[ASSIGNMENT]: Given the records below, would you repeat exactly the lines that begin at the one containing "electrons per atom (filled shells, Mn" and end at the one containing "PbB2ZrO6 [#148], under", inclusive?

=== Section Start ===

{"formula": "methylated amorphous SiO2 (a model of SiOCH), with 2.8 Si-CH3 and 1.4 OH per nm²", "case": "tricarbonyl(trimethylenemethane)ruthenium adsorbed, 1.45 nm² cell", "xc": "transition-state theory on rev-vdW-DF2//r2SCAN+rVV10", "remark": "not checked against measurements; one patch of a glass that a learned potential made; the slab may have a lower form", "log10 of the molecular desorption rate constant in s⁻¹ at 150 °C": 12.3}
{"formula": "amorphous Al2O3 with 7.2 OH per 100 Å² of surface", "case": "H2 adsorbed on a full inhibitor layer of butylphosphonic acid (bound by BuPO3H2 + OH* → PC4H10O3* + H2O; 5.4 per nm²), 1.11 nm² cell", "xc": "transition-state theory on r2SCAN+rVV10", "remark": "this method missed its lab check on layers' densities and losses; one patch of a glass that a learned potential made; the reference surface relaxed to a lower form; the slab has a lower form", "log10 of the molecular desorption rate constant in s⁻¹ at 350 °C": 13.0, "log10 of the molecular desorption rate constant in s⁻¹ at 450 °C": 12.9}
Formula, Space group, Case, Functional, Remark, Largest ratio of power factor to scattering time at 300 K with a thermopower of at least 100 μV/K in magnitude [×10¹⁰ W/(m K² s)]
ScNbS4, "C2/m, no. 12", electron carriers, r2SCAN+SOC, "The undoped crystal's own electrons and holes change the coefficient by 10 μV/K or more up to 10¹⁹ per cm³ at 300 K, up to 10²⁰ at 600 K and up to 10²⁰ at 900 K, and the second set's often at heavier doping and lower temperature too. Those values hang on the gap, and on giving electrons and holes the same relaxation time. r2SCAN usually makes a gap too narrow. HSE06 gives these bands a gap of 0.32 eV", 10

We ran PBEsol+U on Pb2HfTiO6 [Pmm2] and found that its computed minimum direct energy gap is 2.661 eV.

When NaSH [R3m] is calculated with PBEsol+D3(BJ), the computed minimum direct energy gap is 3.353 eV.

We ran HSE06@PBE on cubic HfO2 [Fm-3m] and found that its computed minimum direct energy gap is 5.591 eV. Measurements on HfO2 (monoclinic, P21/c) find a smallest direct gap of 5.61 eV (powder, 300 K, diffuse reflectance).

When tetragonal perovskite BTO (+0.5% uniaxial strain along [100]) is calculated with GW (G₀W₀@PBE), the computed minimum direct energy gap is 3.668 eV. Experimentally, unstrained BaTiO3 (tetragonal, P4mm) has a smallest direct gap of 3.05 eV (single crystal, 298 K, from k^2 extrapolation, optical absorption edge).

When titania [P4$_2$/nmc, tetragonal] is calculated with GW (G₀W₀@PBE), the computed minimum direct energy gap is 3.869 eV. In experiments on TiO2 (anatase, I41/amd), the smallest direct gap is 3.5 eV.

When WMoSe4 [Pmma] is calculated with GFN1-xTB (tight binding), the computed minimum direct energy gap is 1.384 eV. Measurements on WMoSe4 (alloy, P63/mmc) find a smallest direct gap of 1.6 eV (80 K, reflectance).

When MoS$_2$Se$_2$W [Cm, monoclinic] (+1.5% biaxial strain in the (100) plane, other dimensions held) is calculated with GFN1-xTB (tight binding) (remark: doubtful: it relaxed to a cell whose proportions differ from the given one's by over 8%), the computed minimum direct energy gap is 1.396 eV. Experiment gives MoS2Se2W (alloy, P63/mmc) an optical gap of 1.74 eV (nanostructure, UV-Vis absorbance).

When copper gallium selenide [P6$_3$/mmc, hexagonal] (+1.5% biaxial strain in the (0001) plane) is calculated with PBE+D3(BJ) (remark: doubtful: the gap is so narrow that the bands may be crossed or inverted), the computed minimum direct energy gap is 0.285 eV. In experiments on unstrained CuGaSe2 (I-42d), the band gap is 1.68 eV (bulk).

When AsGa$_3$P$_2$ [P3m1, trigonal] (-1.6% biaxial strain in the (0001) plane) is calculated with GW (G₀W₀@PBE), the computed minimum direct energy gap is 1.926 eV.

When KLi$_2$NaSe$_2$ [P4mm, tetragonal] (+1% biaxial strain in the (001) plane) is calculated with DFT-PBE, the computed minimum direct energy gap is 2.148 eV.

We ran HSE06@PBE on cesium strontium chloride [Cmcm, orthorhombic] (+0.75% biaxial strain in the (100) plane) and found that its computed minimum direct energy gap is 6.768 eV.

When ordered GaTe$_{0.5}$Se$_{0.5}$ [P$\bar{3}$m1, trigonal] is calculated with GW (G₀W₀@PBE), the computed minimum direct energy gap is 1.071 eV. Experiment gives GaTe0.5Se0.5 (alloy, monoclinic, C2/m) a band gap of 1.8 eV (nanostructure, photoluminescence).

When stannic oxide [P4$_2$/nmc, tetragonal] is calculated with DFT (LDA), the computed minimum direct energy gap is 0.689 eV. Experimentally, SnO2 (tetragonal, P42/mnm) has a band gap of 3.54 eV (300 K).

We ran PBEsol0 on cubic perovskite PTO and found that its computed minimum direct energy gap is 3.418 eV.

We ran HSE06@PBE on Cs2NaYCl6 [Fm-3m] and found that its computed minimum direct energy gap is 6.737 eV.

We ran HSE06@PBE on a freestanding sheet of tungsten telluride and found that its computed minimum direct energy gap is 1.470 eV.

DFT results

* LaNiGa (P63/mmc), (11-20) surface, 4.3 Å film: DFT (r2SCAN) density of states within about 0.2 eV of the Fermi level 0.960 states/eV per atom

Computed values

DFT (r2SCAN) predicts that TiNb2C3 (space group P-3m1) has an elastic shear modulus of 211 GPa and a Young's modulus of 512 GPa.
DFT (r2SCAN) predicts that Zr2Fe3Si(11-21) surface (space group P63/mmc) has a surface energy per unit area of 2.42 J m⁻².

First-principles data

We ran rev-vdW-DF2 on C2HgN2Se2 (Cmce, #64) and found that its atomic volume is 22 A^3/atom.

When Mn2Co3Sn (P-3m1) is calculated with DFT-r2SCAN, the atomic volume is 13 A^3/atom.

| Crystal | Symmetry | Case | Functional | Remark | Result |
|---|---|---|---|---|---|
| C4Hf3N2Zr3 | P-3m1, No. 164 | neutral C antisite on the N site, 36-atom supercell, referenced to the pure elements | PBEsol | - | E_f 2.02 eV |
| CaGeO6Se (11-20) surface | P312, No. 149 | 7.3-Å-thick slab | rVV10 | - | electron affinity (EA) 5.01 eV |
| Cu2ZnSiSe3Te | Cm | Mg substituting for Cu, 1 in 8 | HSE06 | doubtful: it includes the strain energy of another functional's geometry | ΔE_sub -0.16 eV |
| GaN6Sc3Y2 (100) surface | C2/m, No. 12 | 6.9-Å-thick slab | HSE06 | - | electron affinity (EA) 1.66 eV |
| Fe4PtRh | F-43m, No. 216 | neutral Fe antisite on the Rh site, 24-atom supercell, referenced to the pure elements | SOGGA11 | doubtful: it includes the strain energy of another functional's geometry | E_f 0.23 eV |
| Co2Cu5 | C2/m, No. 12 | - | r²SCAN | - | E_f 0.08 eV per atom |
| PtRhTiZn (100) surface | I-4m2, No. 119 | 10.0-Å-thick slab | vdW-DF2 | - | computed VBM–CBM gap 0.00 eV |
| Ge3Mo2Si3W | Cm, No. 8 | vanadium substitutional on Mo (next to 6 Ge and 4 Si), substitution level 1/6 | LDA | - | DOS within ~0.4 eV of EF 0.241 states/eV per atom |
| MgRh2Si | Fm-3m, No. 225 | - | r²SCAN | - | DOS within ~0.2 eV of EF 0.301 states/eV per atom; mean Fermi speed 4.867 10⁵ m/s |
| AsRu2S2Sb | P21, No. 4 | - | AK13 | doubtful | direction-averaged hole mass mh (harmonic mean) 1.066 m_e |
| Ca4Ag3AuPb8 | I-42m | - | r2SCAN+SOC | - | DOS within ~0.4 eV of EF 0.450 states/eV per atom |
| BiF6Rb (11-20) surface | R-3, No. 148 | 7.8-Å-thick slab | PBEsol | - | electron affinity (EA) 6.50 eV |
| La2OSn | - | (001)-cut slab, approximately 9 Å thick, indexed in the ordered unit cell, with Y on the outermost La sites | HSE06 | doubtful | work function 3.82 eV |
| Ti3SnC | Cmcm | neutral C vacancy, 30-atom cell | HSE06 | - | DOS within ~0.4 eV of EF 0.533 states/eV per atom |
| Ag2O4Se (001) surface | Fddd, No. 70 | 6.3-Å-thick slab | HISS | - | computed VBM–CBM gap 4.04 eV |
| Mn5Ti3V4Zr4 | I4mm, No. 107 | - | PBEsol | - | magnetization M 0.02 μB/atom |
| Ca2CdMgP4Sr2 | Cm, No. 8 | - | PET-OMat-S (machine-learned potential) | - | compression modulus 44 GPa |
| AlMo6Pt | P-4m2, No. 115 | neutral Pt vacancy defect, 32-atom simulation cell | HSEsol | - | DOS within ~0.4 eV of EF 0.558 states/eV per atom |
| Cl5Cs2NbSe | I4mm, No. 107 | Br substitutional on Se, substitution level 1/4 | MS0 | doubtful: it includes the strain energy of another functional's geometry | ΔE_sub -0.78 eV |
| AgCu2 (11-20) surface | P-3m1, No. 164 | 6.7-Å-thick slab | rev-vdW-DF2 | doubtful | work function 4.53 eV |
| ordered Hg0.25Mg0.75Te | Pmm2, No. 25 | - | PET-OMat-S (machine-learned potential) | - | V/N 35.1 Å^3/atom |
| MnAu5Cu | P4/mmm | neutral Mn interstitial, 28-atom cell | HSE06 | - | DOS within ~0.4 eV of EF 0.243 states/eV per atom; degree of spin polarisation around EF -14.19 %; total spin moment ms of the cell 23.29 μ_B; maximum spin magnetic moment on a single atom 4.607 μ_B |
| Au7Pt | Fm-3m, No. 225 | neutral Au vacancy defect (next to 12 Au), 32-atom host supercell, Pt-rich regime | r2SCAN+SOC | - | E_f 0.43 eV |
| Al3Cd2InO8 | Cm, No. 8 | Ag substitutional on Cd (site 2 of 2), substitution level 1/4 | r²SCAN | - | computed E_LUMO − E_HOMO 0.375 eV |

{"formula": "ScTiCu4", "sg": "P4/mmm", "xc": "r2SCAN", "remark": "the magnetic order is undecided", "net moment [μB per atom]": 0.00}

We ran r²SCAN on Mo-doped Σ9 (114)[1-10] symmetric tilt grain boundary in bcc W (W substitutional site, 2.0 Å off the boundary plane, 1 solute/0.85 nm²) (remark: this method missed its lab check) and found that its segregation energy relative to a substitutional site in bulk W (negative = favorable segregation) is -0.14 eV.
Fe₄Ni₂Pt (No. 10)
functional: r²SCAN
magnetic moment: 1.92 μB/atom

Y2W2O7 (C2)
functional: r2SCAN+U
remark: the magnetic order is undecided
magnetic moment: 0.00 μB/atom

Ca₂MgO₃ (No. 36)
functional: r²SCAN
volume: 12.9 Å³/atom

Y₂PtO₅ (No. 71)
functional: r²SCAN
magnetic moment: 0.00 μB/atom

Sc₂PtAl (No. 123), (103) face
functional: r²SCAN
work function: 3.66 eV

AcMgAgBiAs (P3m1)
functional: HSE
calculated least direct gap: 0.88 eV

Cu2NiWO5 (P-1)
functional: r2SCAN+U
largest atomic moment: 1.61 μB
magnetisation: 0.00 T
lead of parallel spins over the best other order: -9 meV per magnetic atom

Cu₃Ni₄O₇ (No. 1)
functional: r2SCAN+U
formation energy: -0.98 eV/atom

Sc₃Ni₈Zn₅ (No. 221)
functional: r²SCAN
magnetic moment: 0.00 μB/atom

Na₂CdSiO₄ (No. 7)
functional: r²SCAN
formation energy: -2.23 eV/atom

Zn2Sc2S5 (P21/c)
functional: r2SCAN+rVV10
density: 3.58 g/cm³
energy above competing phases: 93 meV/atom
cohesive energy: 4.59 eV/atom

Y₂BiO₅ (No. 14)
functional: r2SCAN+rVV10
volume: 14.5 Å³/atom

SrLa2Re4O12 (R3), no spin
functional: HSE
formation energy: -2.13 eV/atom

Ta₂Te₅ (No. 62)
functional: r2SCAN+rVV10
calculated band gap: 0.00 eV

ScTiPt₂ (No. 2)
functional: r²SCAN
calculated band gap: 0.00 eV

Pd3Si (I4/mcm)
functional: r²SCAN
magnetic moment: 0.00 μB/atom

ScB (scandium monoboride) (No. 166)
functional: r²SCAN
remark: the magnetic order is undecided
largest atomic moment: 0.45 μB
magnetisation: 0.00 T
size of the spin polarisation at Fermi level: 0.00 %
lead of parallel spins over the best other order: -1 meV per magnetic atom

Mg₁₄ZnFeO₁₆ (No. 47)
functional: r2SCAN+U
shear modulus: 122 GPa
Young's modulus: 296 GPa

NaAg₂Cu₂Fe₅Se₁₀ (No. 82)
functional: r2SCAN+U
density: 5.03 g/cm³

Sr₂ErRuO₆ (No. 14)
functional: constrained RPA (on r2SCAN's bands without spin)
Hund's coupling J in the frontier d bands by constrained RPA: 0.25 eV
ratio of the cost of moving an electron between two ions to its orbitals' spread by hopping: 3.45
ratio U/W of the frontier d bands by constrained RPA: 2.50
repulsion U in the frontier d bands by constrained RPA: 2.7 eV

Zr₃N₄ (trizirconium tetranitride) (No. 176)
functional: r²SCAN
volume: 17.0 Å³/atom
experiment: Zr3N4 (I-43d): volume = 10.94 Å³/atom (diffraction)

MnPdGa4 (I4/mmm)
functional: r²SCAN
shear modulus: 49 GPa
Young's modulus: 124 GPa

NiSc₂SbO₆ (No. 2)
functional: r2SCAN+U+rVV10
density: 4.90 g/cm³
energy above competing phases: 86 meV/atom

Ga₄As₂O₉ (No. 150)
functional: r2SCAN+rVV10
density: 5.30 g/cm³
cohesive energy: 4.75 eV/atom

TlZnPO4 (space group P21)
functional: r²SCAN+SOC
valence spin splitting: 3 meV
conduction spin splitting: 21 meV

Y2MnB6 (space group Pbam)
functional: r²SCAN
electrons per atom (filled shells, Y 4d): 2.1
band centre from the Fermi level (filled shells, Y 4d): -3.71 eV
electrons per atom (filled shells, Mn 3d): 5.6
band centre from the Fermi level (filled shells, Mn 3d): -2.69 eV
electrons per atom (filled shells, B 2p): 2.5
band centre from the Fermi level (filled shells, B 2p): -4.10 eV

KBiSnI6 (space group P312)
functional: r²SCAN+rVV10
calculated least direct gap: 2.26 eV
calculated band gap with spin-orbit coupling: 1.31 eV

TiTa2NbC4 (space group P2/m)
functional: r²SCAN
resistivity times mean free path along worst axis: 9.51 ×10⁻¹⁶ Ω m²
Computed values

Ta4Nb2C3 [#156]; LDA (remark: doubtful: it includes the strain energy of another functional's geometry); E_form: -0.6 eV/atom
Sr2BiTaO6 [#12]; PBEsol; atomic volume: 15 Å³ per atom
zinc-blende AlAs [F-43m], -3% biaxial strain in the (001) plane, other dimensions held; PBEsol; static dielectric constant ε0: 11; vs experiment: unstrained AlAs (F-43m): static permittivity = 10.6
Zr4AsSe5 [C2/m], -1.2% biaxial strain in the (001) plane; r²SCAN; density of states within about 0.2 eV of the Fermi energy: 0.390 states/eV per atom; E_strained − E_unstrained: 3.328 meV atom⁻¹; mean in-plane stress (negative in compression): -1.898 GPa
SrCaV2O7 [C2]; r²SCAN; bulk elastic modulus: 70 GPa
Ba2SrIn2As4 [#12], +2.4% (001) biaxial strain, out-of-plane dimension fixed; HSE06; average nearest-neighbour interatomic distance: 2.874 Å; minimum first-shell distance around In: 2.607 Å; longest In bond length in the first coordination shell: 2.866 Å
PbB2ZrO6 [#148], under 12 GPa; HSE06; calculated Eg: 5.1 eV
CuAl2O4 spinel, uniaxial strain ∥ [001]: +1%; r²SCAN; volumetric mass density: 4.592 g cm⁻³; average nearest-neighbour interatomic distance: 1.912 Å; minimum first-shell distance around Al: 1.905 Å; longest Al bond length in the first coordination shell: 1.908 Å; average lateral strain: -0.571 %; vs experiment: unstrained CuAl2O4 (spinel, Fd-3m): density = 4.55 g/cm³ (X-ray density)
C2H5N3O3 [#9], under 4 GPa; r2SCAN+D3(BJ); atomic volume: 7 Å³ per atom; vs experiment: C2H5N3O3 (Cc) at ambient pressure: volume = 8.42 Å³/atom (77 K, diffraction)
C2GeSi [#160], biaxially strained by -3% in the (0001) plane; rev-vdW-DF2; atomic volume: 11 Å³ per atom
SbAl4PAs4 [#44], under 6 GPa; r2SCAN+rVV10; calculated Eg: 0.0 eV
FePt2Ga [#139]; PET-OMat-S (machine-learned potential); atomic volume: 15 Å³ per atom
Ga5AlP3As3 [#156]; PBEsol; hole effective mass (harmonic mean over directions): 0.170 m_e
hexagonal La2O2S [P-3m1], +3% biaxial strain in the (0001) plane; optB86b-vdW; calculated Eg: 3.1 eV
AsFCl2 [#8]; r2SCAN+D3(BJ) (remark: doubtful: it relaxed to a cell whose proportions differ from the given one's by over 8%); softest optical mode frequency at q = 0 (negative if unstable): 58.25 cm⁻¹
Ba2Au2Zn [#12], biaxially strained by +1.6% in the (001) plane; WC; density of states within about 0.2 eV of the Fermi energy: 0.638 states/eV per atom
formula  space group  functional  result  measured
chromium(IV) oxide (CrO2)  Pbcn  r2SCAN+U  density 4.96 g/cm³; states at Fermi level 0.211 per eV per atom  CrO2 (rutile, P42/mnm): density = 4.83 g/cm³
Ni3 S2 Th2  Cmcm  r2SCAN  density 8.89 g/cm³; energy above competing phases 258 meV/atom; cohesive energy 5.54 eV/atom; states at Fermi level 0.48 per eV per atom  -
As2 Ca1 Ga2  R-3m  r2SCAN  density 4.77 g/cm³; energy above competing phases -25 meV/atom; cohesive energy 3.48 eV/atom  As2 Ca1 Ga2 (trigonal): density = 4.793 g/cm³ (200 K, calculated from X-ray cell)
lithium tetrahydridoberyllate (Li2BeH4)  R-3  r2SCAN  density 0.47 g/cm³; cohesive energy 2.63 eV/atom  -
RbKSe  Pnma  r2SCAN+rVV10  density 3.21 g/cm³; energy above competing phases -23 meV/atom; cohesive energy 2.79 eV/atom  -
As2 S1 Se2  Cm  vdW-DF3-opt2  density 4.66 g/cm³; energy above competing phases 44 meV/atom  -
Cl6 Cs2 V1  I4/mmm  r2SCAN+rVV10  density 3.41 g/cm³; energy above competing phases -64 meV/atom; cohesive energy 3.58 eV/atom  -
Sn2P2S6  P-1  r2SCAN+rVV10  density 3.28 g/cm³; cohesive energy 3.66 eV/atom  Sn2P2S6 (Pc): density = 3.54 g/cm³ (298 K)
Cs2LiVF6  P-3m1  r2SCAN+U  density 4.22 g/cm³; energy above competing phases 14 meV/atom  -
AgHgGaSe3  C2221  r2SCAN  density 6.55 g/cm³; energy above competing phases 3 meV/atom; cohesive energy 2.73 eV/atom  -
UCuSn  P63/mmc  r2SCAN  density 10.24 g/cm³; energy above competing phases 3 meV/atom; cohesive energy 4.41 eV/atom; states at Fermi level 0.35 per eV per atom  -
Hf2 S6 Sn1  P-31m  PBE  density 4.51 g/cm³; energy above competing phases 55 meV/atom; cohesive energy 4.94 eV/atom  -
S4 Sn1 Sr2  Pbam  r2SCAN  density 3.95 g/cm³; cohesive energy 4.26 eV/atom  S4 Sn1 Sr2 (orthorhombic): density = 3.66 g/cm³ (alternative orthorhombic cell, X-ray density)
Ca1 Er6 Ir2 Po2  Imm2  r2SCAN  density 10.18 g/cm³; energy above competing phases 74 meV/atom; states at Fermi level 0.63 per eV per atom  -
BaSrPI  R-3m  r2SCAN  density 4.21 g/cm³; energy above competing phases 8 meV/atom; cohesive energy 3.81 eV/atom  -
Al3 Co1 Li6  P4/mmm  PBE  density 1.86 g/cm³; energy above competing phases 46 meV/atom; cohesive energy 2.67 eV/atom; states at Fermi level 0.44 per eV per atom  -
C1 Co3 Sc1  P6_3/mmc  r2SCAN  density 6.96 g/cm³; energy above competing phases 185 meV/atom; cohesive energy 5.23 eV/atom; states at Fermi level 0.30 per eV per atom  -
Cl4 Cs2 I2 Pd1  I4/mmm  r2SCAN+rVV10  density 4.43 g/cm³; energy above competing phases -28 meV/atom; cohesive energy 2.94 eV/atom  -
Cu1 K3 O3  P6_3/m  r2SCAN  density 2.75 g/cm³; energy above competing phases 62 meV/atom; cohesive energy 3.31 eV/atom  -
F4 Mo1 Tl1  I4_1md  r2SCAN+U  density 5.86 g/cm³; energy above competing phases 119 meV/atom  -
GdNbO4  I41/a  r2SCAN+rVV10  density 6.88 g/cm³; energy above competing phases -113 meV/atom; cohesive energy 7.21 eV/atom  -
Gd1 Ni1 Pb1  P-62m  r2SCAN  density 11.07 g/cm³; energy above competing phases 13 meV/atom; cohesive energy 4.28 eV/atom; states at Fermi level 0.39 per eV per atom  -
Al3 Te5 Tl1  P2_1  r2SCAN+rVV10  density 5.11 g/cm³; cohesive energy 3.39 eV/atom  -
Al2 Ni2 Si2 Y3  Amm2  r2SCAN  density 5.02 g/cm³; cohesive energy 4.98 eV/atom; states at Fermi level 0.32 per eV per atom  -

=== Section End ===

[EXERCISE RESPONSE]:
electrons per atom (filled shells, Mn 3d): 5.6
band centre from the Fermi level (filled shells, Mn 3d): -2.69 eV
electrons per atom (filled shells, B 2p): 2.5
band centre from the Fermi level (filled shells, B 2p): -4.10 eV

KBiSnI6 (space group P312)
functional: r²SCAN+rVV10
calculated least direct gap: 2.26 eV
calculated band gap with spin-orbit coupling: 1.31 eV

TiTa2NbC4 (space group P2/m)
functional: r²SCAN
resistivity times mean free path along worst axis: 9.51 ×10⁻¹⁶ Ω m²
Computed values

Ta4Nb2C3 [#156]; LDA (remark: doubtful: it includes the strain energy of another functional's geometry); E_form: -0.6 eV/atom
Sr2BiTaO6 [#12]; PBEsol; atomic volume: 15 Å³ per atom
zinc-blende AlAs [F-43m], -3% biaxial strain in the (001) plane, other dimensions held; PBEsol; static dielectric constant ε0: 11; vs experiment: unstrained AlAs (F-43m): static permittivity = 10.6
Zr4AsSe5 [C2/m], -1.2% biaxial strain in the (001) plane; r²SCAN; density of states within about 0.2 eV of the Fermi energy: 0.390 states/eV per atom; E_strained − E_unstrained: 3.328 meV atom⁻¹; mean in-plane stress (negative in compression): -1.898 GPa
SrCaV2O7 [C2]; r²SCAN; bulk elastic modulus: 70 GPa
Ba2SrIn2As4 [#12], +2.4% (001) biaxial strain, out-of-plane dimension fixed; HSE06; average nearest-neighbour interatomic distance: 2.874 Å; minimum first-shell distance around In: 2.607 Å; longest In bond length in the first coordination shell: 2.866 Å
PbB2ZrO6 [#148], under 12 GPa; HSE06; calculated Eg: 5.1 eV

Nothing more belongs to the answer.